In a way, I suppose that’s true, but Cranford’s peaceful village setting and spinster-rich cast-list are self-effacing wrappings for what is actually a sophisticated and intriguingly elusive work. Gaskell wrote it fairly early in her career, between Mary Barton (1848) and Ruth (1853), with their challenging social-political themes. She published it in instalments in Dickens’s Household Words magazine, and it was clearly a work that came into being progressively. The early installments could almost be one-off sketches, like the essay that sparked the book, “The Last Generation in England,” published in a US magazine in 1849 (and included in the excellent Oxford World’s Classics edition as an appendix). It was only over a period of time, 1851-53, that the episodic pieces began to coalesce into something like a novel, with some kind of narrative arc.
The sketchy, loose, minimalist structure that results from this process of composition is one of the factors that gives the book an oddly modernist character, despite its seemingly traditional subject matter. (Although, thinking of it, I’m not sure how traditional this subject matter was in the 1850s—it’s as if the low-key, comic characters of Mrs and Miss Bates in Jane Austen’s Emma had been given a starring role in their own novel.)

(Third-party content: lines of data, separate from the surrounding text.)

Simulation summary

| Formula | Space group | System | Functional | Result |
|---|---|---|---|---|
| HfTa5Mo4 | P4/mmm | (101) surface, 6.3 Å film | DFT (r2SCAN) | density of states within about 0.2 eV of the Fermi energy 1.092 states/eV per atom |
| KZnP | P63/mmc | (11-20) surface, 8.1 Å film | hybrid DFT (HSE06) | electron affinity 2.10 eV |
DFT results

Within GGA-PBEsol, Ni2PdIn4 (space group R-3m, rhombohedral) is found to have an E_f of -0.15 eV atom⁻¹.
Ti3Nb3Pt2 (space group R32, rhombohedral) was studied in GGA-PBEsol, where its E_f equals -0.60 eV atom⁻¹.
Within optPBE-vdW, ScAu4As2 (space group P4_2/mnm, tetragonal) is found to have an E_f of -0.12 eV atom⁻¹.
Within SCAN, Ca2LaInSi (space group I4mm) (remark: doubtful: it includes the strain energy of another functional's geometry) is found to have an E_f of -0.45 eV atom⁻¹.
Calculations on MnRh₂Al₃ (No. 123) (on the lattice of MnCo2Al3) with r2SCAN meta-GGA (remark: without LO-TO splitting) yield a highest-frequency Γ mode without LO–TO splitting of 463 1/cm. Calculations on Rb₂Li₂ThO₄ (No. 12) with DFT (PBEsol) (remark: without LO-TO splitting) yield a highest-frequency Γ mode without LO–TO splitting of 559 1/cm. Calculations on HfPt₃B (No. 221) (on the lattice of HfRh3B) with AM05 (remark: without LO-TO splitting) yield a highest-frequency Γ mode without LO–TO splitting of 660 1/cm. With rVV10, we obtain for CuAlCOCl₄ (No. 2) (+1% uniaxial strain along [100]) (remark: without LO-TO splitting) a highest-frequency Γ mode without LO–TO splitting of 2078 1/cm. Calculations on TiAl₃ (No. 221) (at 12 GPa) with MACE-MPA-0 (machine-learned potential) (remark: without LO-TO splitting) yield a highest-frequency Γ mode without LO–TO splitting of 398 1/cm. Calculations on SrScZn₄ (No. 47) (on the lattice of CaScZn4) with DFT (PBEsol) (remark: without LO-TO splitting) yield a highest-frequency Γ mode without LO–TO splitting of 247 1/cm. Calculations on In₂Ga₄P₃Sb₃ (No. 156) (on the lattice of In2Ga4As3Sb3) with PET-OMat-S (machine-learned potential) (remark: without LO-TO splitting) yield a highest-frequency Γ mode without LO–TO splitting of 314 1/cm. Calculations on VS₂ (No. 194) with r²SCAN+D3(BJ) (remark: without LO-TO splitting) yield a highest-frequency Γ mode without LO–TO splitting of 444 1/cm. Measurements on VS2 (P-3m1) find a highest zone-centre phonon of 390 cm⁻¹ (powder, 5 K, far-infrared absorption in a CsI pellet). Calculations on Pb₃MgSe₂Te₂ (No. 160) (+2% biaxial strain in the (10-10) plane, other dimensions held) with r2SCAN meta-GGA (remark: without LO-TO splitting) yield a highest-frequency Γ mode without LO–TO splitting of 203 1/cm. With PET-OMat-S (machine-learned potential), we obtain for BaSrAgBi (No. 216) (at 6 GPa) (remark: without LO-TO splitting) a highest-frequency Γ mode without LO–TO splitting of 113 1/cm. Calculations on Rh2NiIn4 (I4/mmm) with HSE06 hybrid DFT (remark: without LO-TO splitting) yield a highest-frequency Γ mode without LO–TO splitting of 227 1/cm. Calculations on SeTe₂ (No. 1) (-0.5% biaxial strain in the (001) plane) with r²SCAN+D3(BJ) (remark: without LO-TO splitting) yield a highest-frequency Γ mode without LO–TO splitting of 176 1/cm. With HSE06+D3(BJ), we obtain for LaSc₂H₃At₆ (No. 8) (remark: without LO-TO splitting) a highest-frequency Γ mode without LO–TO splitting of 1000 1/cm. Calculations on Zn₂PbO₄ (No. 227) (on the lattice of Ni2PbO4) with r2SCAN meta-GGA (remark: without LO-TO splitting) yield a highest-frequency Γ mode without LO–TO splitting of 663 1/cm. Calculations on As₂O₃ (No. 160) with rev-vdW-DF2 (remark: doubtful: it relaxed to a cell whose proportions differ from the given one's by over 8%; without LO-TO splitting) yield a highest-frequency Γ mode without LO–TO splitting of 739 1/cm. Experiment gives As2O3 (P21/c) a highest zone-centre phonon of 814 cm⁻¹ (Raman). With DFT (PBEsol), we obtain for FrRb₂TaO₄ (No. 121) (+2% biaxial strain in the (001) plane, other dimensions held) (remark: without LO-TO splitting) a highest-frequency Γ mode without LO–TO splitting of 810 1/cm.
Simulation summary

crystal & case & theory & remark & result \\
\hline
hydroxylated (101) surface of α-cristobalite SiO₂ with 4.9 single silanol groups nm⁻² & etch step (*NH)3SiF + H(g) → (*NH)2SiF• + *NH2 (H• breaking the Si-N back bond, from the N side; NH in place of three of the site's O neighbours), 1.63 nm² supercell & RPBE//r2SCAN+rVV10 & not checked against measurements & adsorption energy E_ads prior to reaction, with negative values for exothermic adsorption 0.09 eV; reaction energy with the separated reactants as the zero of energy 0.37 eV \\
Si(111) whose top-layer Si atoms each carry one F & etch step (*Si)3Si• + XeF2(g) → (*Si)3SiF + XeF(g) (the dangling bond taking F from XeF2), 1.15 nm² supercell & rev-vdW-DF2//r2SCAN+rVV10 & not checked against measurements & adsorption energy E_ads prior to reaction, with negative values for exothermic adsorption -0.17 eV; reaction energy from the separated reactants to the separated products -2.90 eV; E(adsorbed products) − E(separated reactants) -2.99 eV; E_des of the gaseous product 0.08 eV \\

Computed values

## Pb2ZrSnO6 [P4/mmm, tetragonal], at 4 GPa
DFT (PBEsol) results
conduction-band effective mass: 0.27 m_0

## HfTi3O8 [C222, orthorhombic], +2.4% uniaxial strain along [010], other dimensions held
DFT (PBE) results
conduction-band effective mass: 0.70 m_0

## GaIn3O6 [R3, rhombohedral]
DFT (PBE) results
conduction-band effective mass: 0.15 m_0

## CdInAlO4 [Imma, orthorhombic], +4.5% biaxial strain in the (001) plane, other dimensions held
DFT (LDA) results
conduction-band effective mass: 0.16 m_0

## indium gallium zinc oxide (InGaZnO4) [R3m, rhombohedral], -0.8% biaxial strain in the (0001) plane
DFT (PBE) results
conduction-band effective mass: 0.18 m_0
measured: unstrained InGaZnO4 (R-3m): electron mass 0.2 m_e (Seebeck coefficient against carrier density)

## Zr5SiN8 [I-4, tetragonal]
mBJ results
conduction-band effective mass: 1.31 m_0

## Ca2ZrTiO4S2 [I4mm, tetragonal]
DFT (LDA) results
remark: doubtful
conduction-band effective mass: 0.87 m_0

## SnSi6C7 [R3m, rhombohedral], -2.25% uniaxial strain along [0001]
PBEsol+D3 results
conduction-band effective mass: 0.39 m_0

## Zr3Ge3N8 [R-3m, rhombohedral]
vdW-DF-cx results
conduction-band effective mass: 0.52 m_0

## ZrTiO4 [P-4m2]
DFT (PBE) results
remark: doubtful
conduction-band effective mass: 1.04 m_0

## MgZnAl4O8 [F-43m, cubic]
DFT (r2SCAN) results
conduction-band effective mass: 0.38 m_0

## monoclinic ZrO2 [P21/c], +2% uniaxial strain along [001]
DFT (PBEsol) results
conduction-band effective mass: 1.74 m_0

an independent-particle absorption spectrum (r2SCAN, shifted to G0W0's gap) run on Zr₂Se₃S [No. 166], gap: G0W0, wavelength: 1550, thickness: 500 (remark: on G0W0's gap) finished: linear absorption coefficient at a wavelength of 1550 nm = 0.00 per μm, photovoltaic efficiency limit for an absorber thickness of 500 nm = 28.7 %, refractive index at a wavelength of 1550 nm = 3.15, birefringence at a wavelength of 1550 nm = 0.132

We ran DFT-r2SCAN on Ba2Ag2Al3 in C2/m and found that its colour CIELAB (L*) is 76, its colour CIELAB (a*) is 4, its colour CIELAB (b*) is 11 and its colour CIELAB (C*) is 12.
We ran DFT-r2SCAN on CaAg(SeO3)2 in C2/c, no. 15 and found that its field gradient Vzz (Ag) is 4.55 ×10²¹ V/m², its field gradient's asymmetry (Ag) is 0.65, its field gradient Vzz (Ca) is -2.93 ×10²¹ V/m², its field gradient's asymmetry (Ca) is 0.12, its quadrupole coupling size (Ca) is 2.89 MHz and its highest NQR line (Ca) is 0.619 MHz.
We ran DFT-r2SCAN on Ti2TaPd9 in P4/mmm, no. 123 and found that its magnetic moment is 0.00 μB/atom.
When orthoferrite EuFeO3 in Pnma is calculated with r2SCAN+U, the mean Bader basin volume (Eu) is 14.6 Å³, the mean Bader basin volume (Fe) is 7.3 Å³ and the mean Bader basin volume (O) is 12.1 Å³.
We ran r2SCAN+rVV10 on RbCeNiS3 in Cmcm and found that its electron mass (along c) is 5.6 m_e, its electron mass (along a) is 8.7 m_e and its electron mass (along b) is 44 m_e.
We ran DFT-r2SCAN on Pd5Sn in C2/m, no. 12 and found that its states at the Fermi level per eV per atom of its element (Pd 4d) is 0.50, its states at the Fermi level per eV per atom of its element (Sn 5s) is 0.12 and its states at the Fermi level per eV per atom of its element (Sn 5p) is 0.26.
We ran DFT-r2SCAN on sodium carbide in Immm, no. 71 and found that its hole mass (along b) is 1.1 m_e, its hole mass (along a) is 7.0 m_e and its hole mass (along c) is 44 m_e.
We ran DFT-r2SCAN on holmium thiophosphate in I4_1/acd, no. 142 (remark: 4f levels left out) and found that its energy above hull is 6 meV/atom and its density is 3.96 g/cm³.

Simulation summary

| Crystal | Space group | Theory | Cell volume per atom [Å3/atom] |
|---|---|---|---|
| hexagonal N3SnSr2Y | P63mc, #186 | r2SCAN meta-GGA | 18 |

Another technical device contributing to the complexity of the whole is the highly mobile voice of the narrator, who is part of Cranford and yet not part of it—a young woman with the everywomanish name of Mary Smith, who is a frequent visitor to Cranford (based on Knutsford, in Cheshire, where Gaskell spent parts of her youth), but who is based in nearby Drumble, or Manchester (where Gaskell lived after her marriage). Mary acts as a mediator between the two worlds of rural Cranford and industrial Manchester, and the moral values of the genteel, cheese-paring ladies of the village, and the hard-headed businessmen of the city, represented in the novel by Mary’s off-stage father. Maybe Cranford is not so far from North and South as may at first appear.

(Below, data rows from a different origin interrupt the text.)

rutile vanadium(IV) oxide, bands: r2scan, kelvin: 600 | r²SCAN+DMFT on the frontier bands at 600 K, paramagnetic | paramagnet's gap by DMFT on the frontier bands: 0.0 eV [expt.: VO2 (phase not stated): band gap = 0.61 eV (semiconducting phase, from analysis of transport data, electrical measurements)]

vdW-DF2 predicts that rhombohedral InSe (remark: without LO-TO splitting) has a highest optical phonon frequency at Γ of 195 cm⁻¹. In experiments on InSe (R3m), the highest zone-centre phonon is 227 cm⁻¹ (gamma (layered), Raman). DFT (LDA) predicts that ordered Sn0.25Si0.25Ge0.5 in Pmm2 (uniaxial strain ∥ [100]: -1.6%) has an E_strained − E_unstrained of 1.975 meV/atom and a uniaxial stress (+ tensile, − compressive) of -1.676 GPa. DFT (LDA) predicts that Tl2KRbBr2Cl2 in P2/m (remark: doubtful) has a harmonic average of the effective mass of holes over crystal directions of 0.909 m0. DFT (LDA) gives AlGaAsN in R3m (remark: doubtful: it includes the strain energy of another functional's geometry) a ΔH_f of -0.45 eV per atom.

Simulation summary

Cs2TlBiBr6 [C2/m] by r2SCAN -> calculated E_g^dir 3.57 eV
BiGaO3 [R3c] by r2SCAN+rVV10 -> calculated E_g^dir 3.74 eV
RbVMoCl6 [P3m1] by HSE06 -> calculated E_g^dir 2.78 eV, calculated density 2.68 g/cm³
quartz (silicon dioxide) [P3221] by r2SCAN0 -> calculated E_g^dir 9.32 eV, calculated density 2.65 g/cm³, decomposition energy (negative if stable) -397 meV per atom; vs measured: density = 2.65 g/cm³ (β-quartz (low-temperature form, trigonal), 293 K); SiO2 (P42/mnm): optical gap = 8.75 eV (single crystal, 290 K, optical absorption threshold)
Ba2SrY4O9 [R3c] by BEEF-vdW -> calculated E_g^dir 4.07 eV
Bi6Cd3Te2Cl8 [P-1], no spin by r2SCAN+rVV10 -> calculated E_g^dir 1.26 eV
Rb2LiAuI6 [I4/mmm] by HSE06 -> calculated E_g^dir 1.31 eV
SrCd2TeO6 [Pc] by HSE06 -> calculated E_g^dir 2.88 eV
Rb3P7 [P41] by HSE06 -> calculated E_g^dir 2.96 eV, calculated density 2.40 g/cm³, decomposition energy (negative if stable) 17 meV per atom
BaSrTcO4 [P4/nmm] by r2SCAN+rVV10 -> calculated E_g^dir 1.77 eV
RbKLuYO4 [Pmma] by HSE06 -> calculated E_g^dir 5.35 eV
barium diselenide [C2/c] by r2SCAN -> calculated E_g^dir 1.15 eV
SrCa2TeO6 [Pc] by HSE06 -> calculated E_g^dir 5.56 eV
lithium hexafluorotantalate [R-3] by r2SCAN0 -> calculated E_g^dir 10.05 eV, calculated density 4.69 g/cm³, decomposition energy (negative if stable) -76 meV per atom
BeSiO3 [Ama2] by r2SCAN0 -> calculated E_g^dir 8.09 eV, calculated density 2.36 g/cm³, decomposition energy (negative if stable) 127 meV per atom
Ac2ThSnSe3 [Cc] by HSE06 -> calculated E_g^dir 0.61 eV
Pb8Te7I2 [C2/m] by HSE06 -> calculated E_g^dir 1.40 eV
cubic Rb2AgSbCl6 by r2SCAN -> calculated E_g^dir 2.68 eV
KBaBiF6 [P3] by HSE06 -> calculated E_g^dir 7.01 eV, calculated density 5.42 g/cm³, decomposition energy (negative if stable) 3 meV per atom
BaAlO(BO3) [Pnma] by r2SCAN -> calculated E_g^dir 4.67 eV
GdSiTe3 [C2/m] by r2SCAN+rVV10 -> calculated E_g^dir 1.22 eV
Cs2NaAcI6 [Pmc21] by r2SCAN+rVV10 -> calculated E_g^dir 3.01 eV
SrLa6Zr6F44 [R3] by PBE0 -> calculated E_g^dir 9.43 eV, calculated density 3.39 g/cm³
C6S8 [P-1] by r2SCAN+D4 -> calculated E_g^dir 0.47 eV
chalcopyrite copper aluminium diselenide [I-42d] by HSE06 -> calculated E_g^dir 2.30 eV; vs measured: band gap = 2.67 eV (direct)
YSiTe3 [P21/c] by r2SCAN -> calculated E_g^dir 1.66 eV
SrLuAlO4 [I4mm] by HSE06 -> calculated E_g^dir 5.85 eV
CuHgSeI [P2/m] by HSE06+D3 -> calculated E_g^dir 1.76 eV, calculated density 7.30 g/cm³, decomposition energy (negative if stable) 14 meV per atom
Na2LiN [Fm-3m] by HSE06 -> calculated E_g^dir 1.23 eV
BiTeI [P3m1] by HSE06 -> calculated E_g^dir 1.87 eV; vs measured: BiTeI (P-3m1): band gap = 0.38 eV
K2LiLuP2 [Ibam] by r2SCANh -> calculated E_g^dir 2.31 eV, calculated density 3.32 g/cm³
double perovskite cesium silver indium bromide [Fm-3m] by HSE06 -> calculated E_g^dir 1.18 eV; vs measured: optical gap = 2.36 eV (powder, diffuse reflectance)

“Mary Smith” starts as a narrator in an Austenish ironic mode, and the novel is quietly hilarious throughout in its deadpan recounting of the eccentricities of village life (some of the stranger of which, like the tale of the old dear who sews flannel undergarments for her beloved Alderney cow after it falls into a lime pit and burns off its coat, turn out to be based in sober truth, as Gaskell’s “Last Generation in England” essay makes clear). Across the book, however, “Mary Smith”’s voice gains a warmer tone, and a greater appreciation of the quiet heroism and moral dignity that coexist in some of her narrated characters. This is a warm novel, without being sentimental—not an easy trick to pull off.

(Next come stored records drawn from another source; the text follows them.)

DFT results

| Compound | Symmetry | Case | Functional | Remark | Result | experimental value |
|---|---|---|---|---|---|---|
| wurtzite aluminum nitride | No. 186 | +2.4% [0001]/[1-100] shear strain | RPBE+D4 | - | lowest zone-center optical phonon frequency (negative if imaginary) 233.3 cm-1; mean clamped-ion dielectric constant 4.472 | unstrained AlN (P63mc): electronic permittivity = 4.6 |
| CuAu-ordered Ga0.5Al0.5As | No. 115 | - | GW (G0W0@LDA) | - | calculated minimum direct band gap 1.276 eV | - |
| ordered Cd0.5Mg0.5S0.5Se0.5 | No. 156 | +1.5% equibiaxial strain in (11-20) | PBEsol | - | hole effective mass m_h* harmonically averaged over directions 0.396 m_e; energy difference ΔE with respect to the unstrained lattice 2.596 meV/atom; avg. in-plane stress (+ = tension) 1.123 GPa | - |
| rhombohedral germanium selenide | - | +1% equibiaxial strain in (0001) | PBEsol | without LO-TO splitting | ω_max(Γ) 107 cm-1 | unstrained GeSe (gamma, hexagonal layered, P63mc): highest zone-centre phonon = 269 cm⁻¹ (Raman spectroscopy) |
| Sr2ZrSnO6 | No. 83 | - | MACE-MPA-0+D3(BJ) (machine-learned potential) | - | volume 13.8 Å^3/atom | - |
| ordered Ge0.25Si0.75 | No. 115 | +2% equibiaxial strain in (100) | PBEsol | - | lowest zone-center optical phonon frequency (negative if imaginary) 121.8 cm-1 | - |
| rutile titanium dioxide | No. 136 | +5.4% [110]/[001] shear strain | WC | - | hole effective mass m_h* harmonically averaged over directions 3.357 m_e | unstrained TiO2 (anatase, I41/amd): hole mass = 0.8 m_e |
| Ge2ZrNbO6 | No. 38 | - | SevenNet-l3i5 (machine-learned potential) | - | volume 14.4 Å^3/atom | - |
| W6Mo | No. 69 | - | r²SCAN | - | volume 15.7 Å^3/atom | - |
| tetragonal lanthanum oxychloride | No. 129 | +3% equibiaxial strain in (001) | PBE | - | a 4.253 angstrom; c 6.744 angstrom; mass density 5.182 g/cc; mean distance to the closest neighbouring atom 2.643 angstrom; shortest O–neighbor distance in the first coordination shell 2.419 angstrom; largest O–ligand distance in the first coordination shell 2.419 angstrom | unstrained LaOCl (P4/nmm): density = 5.41 g/cm³; unstrained LaOCl (PbFCl type, P4/nmm): a = 4.113, c = 6.871 Å (X-ray diffraction) |
| AlBN2 | No. 156 | -4.5% (0001) biaxial strain, out-of-plane dimension fixed | PBE | - | ε_s 8.7 | - |
| zinc metasilicate ilmenite | - | - | r²SCAN+rVV10 | - | calculated E_g 4.68 eV | - |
First-principles data

- RaH$_2$ (Fm-3m): HSE06 with spin-orbit coupling where it matters, at 300 K HSE06 density-of-states hole mass m$_{dh}$ 0.54 mₑ
- GaInZnP$_4$H$_4$ (Pc): HSE06 with spin-orbit coupling where it matters, at 300 K HSE06 density-of-states hole mass m$_{dh}$ 0.84 mₑ
- InAlSe2 (C2/c), carriers: holes: HSE06 with spin-orbit coupling where it matters, at 300 K HSE06 density-of-states hole mass m$_{dh}$ 0.52 mₑ
- BeMgTe$_2$ (I-42d): HSE06 with spin-orbit coupling where it matters, at 300 K HSE06 density-of-states hole mass m$_{dh}$ 0.66 mₑ
- Al$_4$MgAs$_4$Te (P2$_1$), carriers: holes: HSE06 with spin-orbit coupling where it matters, at 300 K HSE06 density-of-states hole mass m$_{dh}$ 0.58 mₑ
- Cd$_2$PbS$_3$ (Pmn2$_1$), carriers: holes: HSE06 with spin-orbit coupling where it matters, at 300 K HSE06 density-of-states hole mass m$_{dh}$ 2.00 mₑ
- AgSi2H2Br (P21/m): HSE06 with spin-orbit coupling where it matters, at 300 K HSE06 density-of-states hole mass m$_{dh}$ 2.00 mₑ
- CdBeTe2 (Pca21): HSE06 with spin-orbit coupling where it matters, at 300 K HSE06 density-of-states hole mass m$_{dh}$ 0.54 mₑ
- Al$_3$AsTe$_3$ (C222$_1$), carriers: holes: HSE06 with spin-orbit coupling where it matters, at 300 K HSE06 density-of-states hole mass m$_{dh}$ 0.52 mₑ
- Mg$_2$CaAsP (Pnma): HSE06 with spin-orbit coupling where it matters, at 300 K HSE06 density-of-states hole mass m$_{dh}$ 1.82 mₑ
- Mg$_2$CaTe$_3$ (P6$_3$/mmc): HSE06 with spin-orbit coupling where it matters, at 300 K HSE06 density-of-states hole mass m$_{dh}$ 0.77 mₑ
- beta-SiC: HSE06 with spin-orbit coupling where it matters, at 300 K HSE06 density-of-states hole mass m$_{dh}$ 2.83 mₑ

The more I think about Cranford, in fact, the more I think it is some kind of quiet minor masterpiece. The family saga that emerges at the centre of the novel—the tale of the Jenkyns siblings and their parents—is quite dense, sketching an entire, tragic-comic story of everyday siblings and parents damaging one another without intending to in a wonderfully oblique and light-handed manner. The episodes concerning Cranford’s response to “outsiders,” including the comic, but disturbing, incident of mass panic about burglars and intruders triggered by the presence in the village of an Italianate “Musselman” conjurer, followed by an Irish beggar-woman, mix comedy with acute, politically-inflected social observation that is as relevant now as it was at the time. I finished the book thinking that it somehow transcends its age, precisely because its episodic model of composition somehow freed the author up. Not that her more fully structured novels are inferior (I loved the lesser known Sylvia’s Lovers, as well as North and South, and Wives and Daughters), but Cranford has a rather unexpected quality to it—a novel that resists the canonical novel form.